Answer 1 · 2024-06-04T09:06:21.000Z

We've deliberately not made this possible because when the buffer is unmapped that memoryview becomes invalid, but there is no way in Python to stop the user from using it. When they do, segfaults can happen.

I also get the wish to avoid data copies though ... I'm working on benchmark related to buffer updates. I'll also look into how a properly mapped buffer would improve performance ...

Answer 2 · 2024-06-11T12:34:10.000Z

I've added experimental support in #522. That way people can experiment with this feature and see how much it really makes things faster.

I've also done a few benchmarks (part of a larger set of benchmarks for buffer uploads). From what I can see the applications where this approach benefits performance is slim. https://github.com/pygfx/pygfx-benchmarks/blob/main/results/bm_wgpu_buffer_upload.md#setting-data-to-a-computation-result

If you know other use-cases that benefit this API, please let us know!
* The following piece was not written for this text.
Computed values

Q: What does r2SCAN give for O interstitial in amorphous In-Ga-O (In:Ga = 2:1) (charge 0, as a peroxide ion, with O bonded to In at 2.26 Å, In at 2.35 Å, and O bonded to Ga at 1.93 Å, In at 2.21 Å, In at 2.40 Å) (remark: a learned potential made the glass)?
A: The d(O–O) is 1.488 Å, the highest harmonic wavenumber of the defect with the host atoms frozen is 837 1/cm and the average Bader charge of those O atoms is -0.73 e.

Q: What does r2SCAN give for O_i in a-In-Ga-Zn-O (In:Ga:Zn = 10:1:1) (charge 0, as a peroxide ion, with O bonded to In at 2.28 Å, In at 2.28 Å, and O bonded to Ga at 1.92 Å, In at 2.23 Å, In at 2.60 Å) (remark: a learned potential made the glass)?
A: The d(O–O) is 1.516 Å, the highest harmonic wavenumber of the defect with the host atoms frozen is 845 1/cm and the average Bader charge of those O atoms is -0.73 e.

We can leave this issue open to further discuss this API and its use.

Answer 3 · 2024-06-11T17:19:37.000Z

I will look at this and see if I find anything.

I did notice that this won't be the only place that the API is exposing the user to an unsafe memory view. Even in the current system, I can write:

    array = np.frombuffer(buffer.readmapped(copy=False))
    buffer.unmap()

I do have a use case where I'm reading a large binary STL file and putting the vectors and normals into np arrays which are then copied to a buffer. I can see if there is any speed improvement writing directly to the buffer.
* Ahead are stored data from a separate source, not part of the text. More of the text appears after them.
Simulation summary

Formula; Space group; Case; Theory; Mean atomic volume [A^3/atom]; expt.
Zr2SrBaS6; P-6m2, #187; -; MACE-MPA-0 (machine-learned potential); 25.9; -
CaCO3; Pnma; +1.6% biaxial strain in the (001) plane; PET-OMat-S (machine-learned potential); 13.0; unstrained CaCO3 (Pnma): volume 11.35 Å³/atom (diffraction)
Mo2HfN3; P-3m1, #164; -; GGA-PBEsol; 10.4; -
α-gallium nitride; -; -; GGA-PBEsol; 11.4; volume 11.52 Å³/atom (diffraction)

Answer 4 · 2024-06-11T19:33:27.000Z

Here is at least one use case where there is an improvement. I create a fake STL file of 20 million triangles. I then read in the STL file and convert it into vertex buffers for the triangles and the normals.

In STLModel.from_file, I assemble the information into a numpy array, and then transfer that to a buffer using create_buffer_with_data.
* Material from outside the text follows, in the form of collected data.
Formula  Space group  Case  Theory  Remark  Substitution energy E_sub [eV]
Ir  -  Mn_Ir, substitution level 1/27  DFT (PBEsol)  -  -0.78
Cs2HgF4 (cesium mercury fluoride)  I4/mmm  S_F (next to 1 Hg), (001) biaxial strain ε_∥ = -1.5% (ordered-cell indexing), 1 of 20 sublattice sites  r2SCAN meta-GGA  doubtful: it includes the strain energy of another functional's geometry  4.75
ordered Ga0.5Al0.5Sb  R3m  Sn_Al, substitution level 1/7  SCAN  doubtful: it includes the strain energy of another functional's geometry  0.99
Si2CGe  P3m1  P substituting for C, 1 in 9  MACE-MPA-0 (machine-learned potential)  -  -0.56
LiPd7  Fm-3m  Ga substituting for Li, 1 in 4  r2SCAN meta-GGA  doubtful  -0.46
Ta-Ir-Co compound TaIrCo2  P4/mmm  Ag_Ir, substitution level 1/8  PET-MAD-S 1.6 (machine-learned potential)  -  2.12
fcc La  Fm-3m  Y_La, substitution level 1/27  r2SCAN+SOC  doubtful: it includes the strain energy of another functional's geometry  -0.10
ordered Ge0.5Sn0.5O2  Cmmm  vanadium-for-Ge substitution, substitution level 1/4  r2SCAN meta-GGA  -  -2.62
WMoS2Se2  P-3m1  Nb substituting for W, 1 in 6  vdW-DF-C09  doubtful: it includes the strain energy of another functional's geometry  -1.09
CdZnS2  P3m1  Br substituting for S (next to 1 Cd and 3 Zn), 1 in 18  r2SCAN meta-GGA  -  1.56
Pb2Sn4S3Se3  Pm  Bi substituting for Se (site 1 of 3), 1 in 6  DFT (PBE)  doubtful: it includes the strain energy of another functional's geometry  1.83
GeN2OSi  P2_1  Al_Si, substitution level 1/6  DFT (PBEsol)  -  1.99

In STLModel.from_file_alt, I generate two buffers mapped_at_creation=True, get their memory views, and wrap those memory views into a numpy array. I then put the information directly into those numpy arrays.

My times were an average of 1.94s for the original code and 1.53s for the "alternate" code.

I did have to make some small changes to the alt version. Originally, I did:

     vertices[:] = info['vertices']  # copy normal data into buffer
     model_scale = np.max(np.abs(verticies))
     vertices *= scale / model_scale

making the code look like the original code. This turned out to be incredibly slow. Reading from and writing to the memory-mapped buffer is slow. Finding the maximum and scaling needs to happen before the single write.

File has been renamed test_experimental.txt because Git doesn't let me upload a .py file.
test_experimental.txt

Answer 5 · 2024-06-12T07:05:35.000Z

did notice that this won't be the only place that the API is exposing the user to an unsafe memory view.

Indeed there is buffer.readmapped(copy=False).

Reading from and writing to the memory-mapped buffer is slow.

Good point! Would be worth mentioning this in the docs too. I started a little checklist in the top post.

What kind of GPU are you using? In the benchmarks I did, I saw that moving data is slower for discrete GPU's (integrated GPU's being faster because of the shared memory).

Answer 6 · 2024-06-12T17:33:07.000Z

I'm running Python 3.12 on Apple Metal. Chipset Model: Apple M1 Pro Type: GPU Bus: Built-In Total Number of Cores: 16 Vendor: Apple (0x106b) Metal Support: Metal 3 If you decide not to include this, it's really not that big a deal. I don't think I'm going to have to deal with STL models that large, and for smaller sizes, the difference really was negligible. It just felt strange to me that you were worried about safety with reading, but not with writing.

…

Message ID: ***@***.***>

Answer 7 · 2024-06-13T07:04:46.000Z

It just felt strange to me that you were worried about safety with reading, but not with writing.

For reading it was easy to add an argument that must be set explicitly. But in hindsight, I think I'd like to rename that copy arg to something more ominous 😄 to make it clear that the code is entering a danger zone.

Glad to hear that it does not matter much for you. But I have a feeling that sooner or later someone will care. I'm now more open to providing mapped arrays, as long as its obvious from the code that a mapped buffer is being used.